While Fangonilo and his doomsday scenario of an indoctrination factory may not be the true state of every college classroom, one cannot deny the prospect that political bias could be evident in select classrooms.
In the wake of the release, much controversy has been attributed to the list. It has been labeled as “pre-McCarthyism,” “name-calling” and “simplistic.” One letter to the editor published in the San Diego Union-Tribune even claimed it was “an effort to filter and vet professors for conservative credentials (that both) insults fellow students and presumes that they could not make up their own mind.”
Responding to these labels, Carl Barnes, vice president of SDSU College Republicans, said, “One of the biggest misconceptions has been to call out liberal bias, but our main intention is to bring attention to bias of any kind.”
He continued to describe the organic and dynamic nature of the listing as he said, “It’s ever-changing; a “preacher” could easily be switched to a “teacher” and vice-versa – in fact we’ve already had positive reactions from professors taking a look at their teaching style.”
In releasing this list, there are two contentious issues: Is the listing permissible within the scope of legal behavior? And secondly, does such a listing carry any value?
Despite any personal political leanings or individual feelings, the list clearly falls under the scope of freedom of speech. The SDSU College Republicans is certainly within its right to voice its opinions regarding the professors of this institution, and if any slander or defamatory language is used, then legal recourse exists for those parties. Freedom of speech and the ability to express one’s opinion is paramount and this freedom does not end when one party simply disagrees.
This issue is addressed by the University Senate in the Freedom of Expression policy, “Freedom of expression is a tenet of higher education; is integral to the mission of the University and to its students, staff, and faculty; is a central and inviolate freedom to learn and teach; necessary for an educated populace; is a requisite to a free society; is incompatible with the suppression of opinions.”
The second issue of debate is whether there is any value in the “Teach or Preach” list. According to the administration of this university, this type of behavior is actually encouraged. University Provost Nancy Marlin was quoted as saying the following:
“We actually encourage open discussion of controversial material. This is something we think is critical; that’s how you do the exploration of new ideas. That’s why we have academic freedom and freedom of speech. Students are free to express themselves. We encourage it. All of this is part of being a vibrant university.”
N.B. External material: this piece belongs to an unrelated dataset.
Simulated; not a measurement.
{"formula": "Ba2InAsS5", "space_group": "Cmc2_1", "property": "electronic permittivity and Born charges", "method": {"name": "HSE06 perturbation theory, with the ions held, on the structure from r²SCAN+rVV10", "program": "dft", "known_error": "In our tests of HSE06 on 19 crystals without moments, the electronic permittivity was typically 2% from the measured one, and at worst 35% too low."}, "notes": ["The indices and the reflectance, at normal incidence, hold well below the gap and above the vibrations, and the polarisability is by Clausius and Mossotti's relation. A single permittivity is a mean over directions, and the single index and the reflectance follow from the mean electronic permittivity. The principal indices are listed lowest first, and the birefringence is their spread.", "Tensors have x along a and y in the plane of a and b, and a Born tensor is that of the atom at its site's listed position, with a row for each direction of the field. An element's sites are numbered in the structure's order.", "The remaining notes are on the crystal's structure and ground state.", "The gap in r²SCAN+rVV10 is typically 20 to 30% too narrow, by our tests."], "caution": "Some of these results are doubtful; see the notes after them.", "structure": {"cell": {"a": 4.073, "b": 18.028, "c": 12.615}, "sites": [["Ba", "4a", 0, 0.114, 0], ["Ba", "4a", 0, 0.1327, 0.3904], ["As", "4a", 0, 0.2243, 0.6716], ["In", "4a", 0, 0.4357, 0.2366], ["S", "4a", 0, 0.0431, 0.6294], ["S", "4a", 0, 0.2836, 0.0458], ["S", "4a", 0, 0.3082, 0.3194], ["S", "4a", 0, 0.3475, 0.6921], ["S", "4a", 0, 0.4974, 0.905]], "relaxed_in": "r²SCAN+rVV10", "starting_structure": "a guess, made by putting other elements into a known structure and scaling its cell"}, "values": {"electronic_permittivity": 6.37, "refractive_index": 2.52, "principal_refractive_indices": [2.361, 2.407, 2.784], "birefringence": 0.423, "reflectance_below_the_gap": 0.187, "electronic_polarisability_Å3_per_formula_unit": 35.5, "electronic_permittivity_tensor": [[7.75, 0, 0], [0, 5.57, 0], [0, 0, 5.8]], "born_charges_e": [{"site": "Ba1", "mean": 2.79, "tensor": [[2.36, 0, 0], [0, 3.02, 0.44], [0, 0.28, 3.0]]}, {"site": "Ba2", "mean": 2.86, "tensor": [[2.55, 0, 0], [0, 3.0, -0.48], [0, 0.03, 3.05]]}, {"site": "As", "mean": 4.18, "tensor": [[7.62, 0, 0], [0, 2.72, -0.26], [0, -0.04, 2.22]]}, {"site": "In", "mean": 2.76, "tensor": [[3.02, 0, 0], [0, 2.91, 0.19], [0, 0.56, 2.35]]}, {"site": "S1", "mean": -2.16, "tensor": [[-2.63, 0, 0], [0, -2.12, -0.17], [0, -0.17, -1.75]]}, {"site": "S2", "mean": -3.06, "tensor": [[-5.36, 0, 0], [0, -1.46, 0.12], [0, 0.14, -2.37]]}, {"site": "S3", "mean": -3.05, "tensor": [[-3.99, 0, 0], [0, -2.49, -0.23], [0, -0.35, -2.66]]}, {"site": "S4", "mean": -1.96, "tensor": [[-1.5, 0, 0], [0, -2.67, -0.08], [0, -0.1, -1.71]]}, {"site": "S5", "mean": -2.37, "tensor": [[-2.06, 0, 0], [0, -2.92, 0.14], [0, 0.43, -2.13]]}]}, "ground_state": {"method": "r²SCAN+rVV10", "program": "dft", "energy_above_hull_meV_per_atom": 50, "magnetic_order": "none"}, "notes_on_the_results": {"notes": ["Those differ slightly, which adds to the error of any difference between the runs, and can by itself fail a check.", "The field's first k-mesh was too coarse, so HSE06's response is from a finer one.", "The structure's stability wasn't tested in HSE06. In r²SCAN+rVV10 a vibration at Γ is imaginary, at 151i cm⁻¹."]}, "run_times": {"this_property": ["HSE06 single point (18 atoms, 10 k-points): 31 s on 16 vCPUs (Intel Xeon).", "HSE06 DFPT permittivity and Born charges with their ground state (18 atoms, 10 k-points): 14 min on 32 vCPUs (Intel Xeon).", "r²SCAN DFPT permittivity and Born charges with their ground state (18 atoms, 10 k-points): 90 s on 16 vCPUs (Intel Xeon).", "r²SCAN DFPT permittivity and Born charges with their ground state (18 atoms, 40 k-points, further k-points of its own for the field's response): 66 s on 16 vCPUs (Intel Xeon).", "HSE06 DFPT permittivity and Born charges with their ground state (18 atoms, 81 k-points, further k-points of its own for the field's response): 10 min on 32 vCPUs (Intel Xeon).", "Together these used 14 vCPU-hours."]}}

Incredible value lies in the expression of opinions like “Teach or Preach.” This kind of exercise of opinions could provide a forum for discourse, a platform for change through alerting professors of their propensities in the classroom that may not have been previously brought forward. If a professor disagrees with the classification, engaging in dialogue with the source could provide education for all parties involved. As students are asked to grow and change through the educational process, professors cannot remain isolated from forms of feedback. And while current “official evaluation systems” have value, there exists the potential to constrict a free flow of expression, which other mediums can mitigate, be it expressing levels of chili pepper attractiveness or political bias.
“Teach or Preach” is no more a means of required reading material prior to registering for a class than the chili pepper scale is on Rate My Professors. I find it permissible and interesting. If you disagree, I openly respect your right to express that opinion.